Because when you look at it, Crosby was no stranger to burning bridges every now and again. There were plenty of moments where he had to put his foot in his mouth and walk himself back on things that he shouldn’t have said, but when he was at his lowest moments, there’s a good chance that Jerry Garcia and Graham Nash were the ones who kept him afloat when working on If I Could Only Remember My Name.
He was barely holding himself together after losing his girlfriend, and he was going to use music as the best outlet that he could whenever he wrote his tunes. He knew that he could try and sing his way out of any of his problems, but sometimes the biggest names in music were the ones that reminded him of what a true musician should look like.
Crosby was the first to say that people like Joni Mitchell and Steely Dan should be up there with the greatest artists who ever lived, but it wasn’t always about playing a million notes at a time that knocked him out. He wanted the chance to make tunes that would last, and that meant trying to see the mechanics of how someone like Phil Collins approached their craft or working with David Gilmour in the 2000s.

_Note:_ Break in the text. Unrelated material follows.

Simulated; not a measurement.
{"formula": "TiSe2", "space_group": "P-3m1", "property": "the optical frequencies, with the atoms that move in each", "method": {"name": "lattice dynamics at Γ, starting from the crystal as relaxed in revPBE+D3", "program": "our DFT code", "run_in": "revPBE+D3", "as_run": ["Our DFT code calculated the vibrations at Γ by perturbation theory in revPBE+D3, for the relaxed crystal."], "in_general": "The harmonic frequencies at the zone centre of the primitive cell are calculated in the ground state's own method and magnetic order, for a metal or an insulator. They leave out the longitudinal shift, anharmonicity and the rest of the zone, so they can't show that a crystal is stable. Against 15 or more crystals' measurements, r²SCAN's and HSE06's highest frequency was typically 2 or 3% off, more if soft. Our DFT code gives the force constants, or VASP the forces on displaced atoms, from which our own scripts take them. The scripts impose the crystal's symmetry and the acoustic sum rule, and find the modes."}, "notes": ["Our DFT code calculated the vibrations at Γ by perturbation theory in revPBE+D3, for the relaxed crystal."], "structure": {"cell": {"a": 3.453, "c": 5.727}, "sites": [["Ti", "1a", 0, 0, 0], ["Se", "2d", "1/3", "2/3", 0.2721]], "relaxed_in": "revPBE+D3", "starting_structure": "a measured one from the Crystallography Open Database"}, "values": {"lowest_optical_vibration_at_Γ_in_cm⁻¹": 144, "highest_vibration_at_Γ_without_the_longitudinal_shift_in_cm⁻¹": 328}, "notes_on_the_results": {"notes": ["Optical vibrations at Γ in cm⁻¹, each with the element that has the largest share of its kinetic energy: 144 (×2, 100% Se), 177 (×2, 77% Ti), 215 (100% Se), 328 (77% Ti).", "Each element's frequency in cm⁻¹, if one of its atoms moved in every primitive cell, all in step, with the other atoms held, as a root mean square over sites and directions: Ti 209 and Se 146. That leaves out the forces between an atom and its own copies, the nearest 3.5 Å away, so an atom that moved alone could be far faster. The root mean square of all the frequencies at Γ, with the three acoustic ones as zero, is 169 cm⁻¹."]}, "run_times": {"this_calculation": ["Our DFT code, revPBE+D3 DFPT Γ-point phonons with their ground state (3 atoms, 3,600 k-points): 34 s on 16 vCPUs (AMD EPYC)."]}}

But in terms of guitar prowess, there was no one who had as many miles under his belt as Mark Knopfler. The Dire Straits frontman never claimed to be one of the greatest guitar heroes in the world, but half of his greatest work came from him playing off of someone else, whether it was finding the exact right song for Tina Turner or turning some of Bob Dylan’s Christian songs into some of the greatest moments of his career.

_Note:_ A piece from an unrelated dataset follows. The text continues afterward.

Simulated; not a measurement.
{"formula": "BaAgInBi2", "space_group": "I-4m2", "property": "band gap", "method": {"name": "HSE06, without phonons or spin–orbit coupling, but for the values that name the coupling", "program": "dft", "known_error": "In our tests HSE06 closed several narrow gaps, of up to 0.3 eV, and an optical one of 0.75 eV. A zero can also be false where the real crystal has a lower symmetry."}, "values": {"band_gap_eV": 0.0, "band_gap_with_spin_orbit_eV": 0.0}, "structure": {"cell": {"a": 4.62, "c": 14.67}, "sites": [["Ba", "2a", 0, 0, 0], ["Ag", "2c", 0, 0.5, 0.25], ["In", "2d", 0, 0.5, 0.75], ["Bi", "4e", 0, 0, 0.3808]], "relaxed_in": "r²SCAN+rVV10", "starting_structure": "a calculated one from the Alexandria database"}, "ground_state": {"method": "r²SCAN+rVV10", "program": "dft", "energy_above_hull_meV_per_atom": 65, "band_gap_eV": 0.0, "band_gap_with_spin_orbit_eV": 0.0, "magnetic_order": "none"}, "notes_on_the_results": {"notes": ["The valence and conduction bands overlap, by at least 0.45 eV.", "When HSE06 is made self-consistent with spin–orbit coupling, any gap is still under 0.05 eV.", "The remaining notes are on the crystal's structure and ground state.", "Spin–orbit coupling takes the ground state's density of states at the Fermi level from 0.09 to 0.15 per eV per atom."]}, "run_times": {"this_property": ["HSE06 single point with band energies (5 atoms, 147 k-points, bands at 8 k-points): 24 s on 16 vCPUs (AMD EPYC).", "HSE06+SOC single point with band energies (5 atoms, 147 k-points, bands at 3 k-points): 3.5 min on 16 vCPUs (AMD EPYC).", "Together these used 63 vCPU-minutes."]}}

So when Crosby called Knopfler up to work on his record, he knew that he was going to play something that he was never going to be able to repay, saying, “I don’t know him, except as a brilliant writer, guitar player and record maker, but a promoter friend in Italy said, ‘I just had Mark Knopfler here and he’s so good; maybe you could write a song together’. He spoke to Mark’s manager, and they said, ‘Mark doesn’t really do that, but he might play guitar on something’, so I sent him ‘What’s Broken’, [my son] James’ song. He played perfectly; I don’t know how I’m going to pay him back, but I’ll certainly try.”
And when you listen to the way that Crosby’s voice plays off of Knopfler, it’s a wonder that they didn’t perform that much before. They were both tone painters that were meant to fill in the gaps on any of their songs, and you can definitely hear the guitar dancing around a lot of the changes that Crosby’s putting into the song’s harmony whenever he performed the tune.
Crosby could only hope to get that great at guitar, but he didn’t want to spend his time worrying about the mechanics of the instrument as much as Knopfler did. It was all about what the music was pulling out of him whenever he played, and hearing Knopfler’s delicate touch on the strings was everything that he needed to help tell the kind of stories that he and his son were singing about.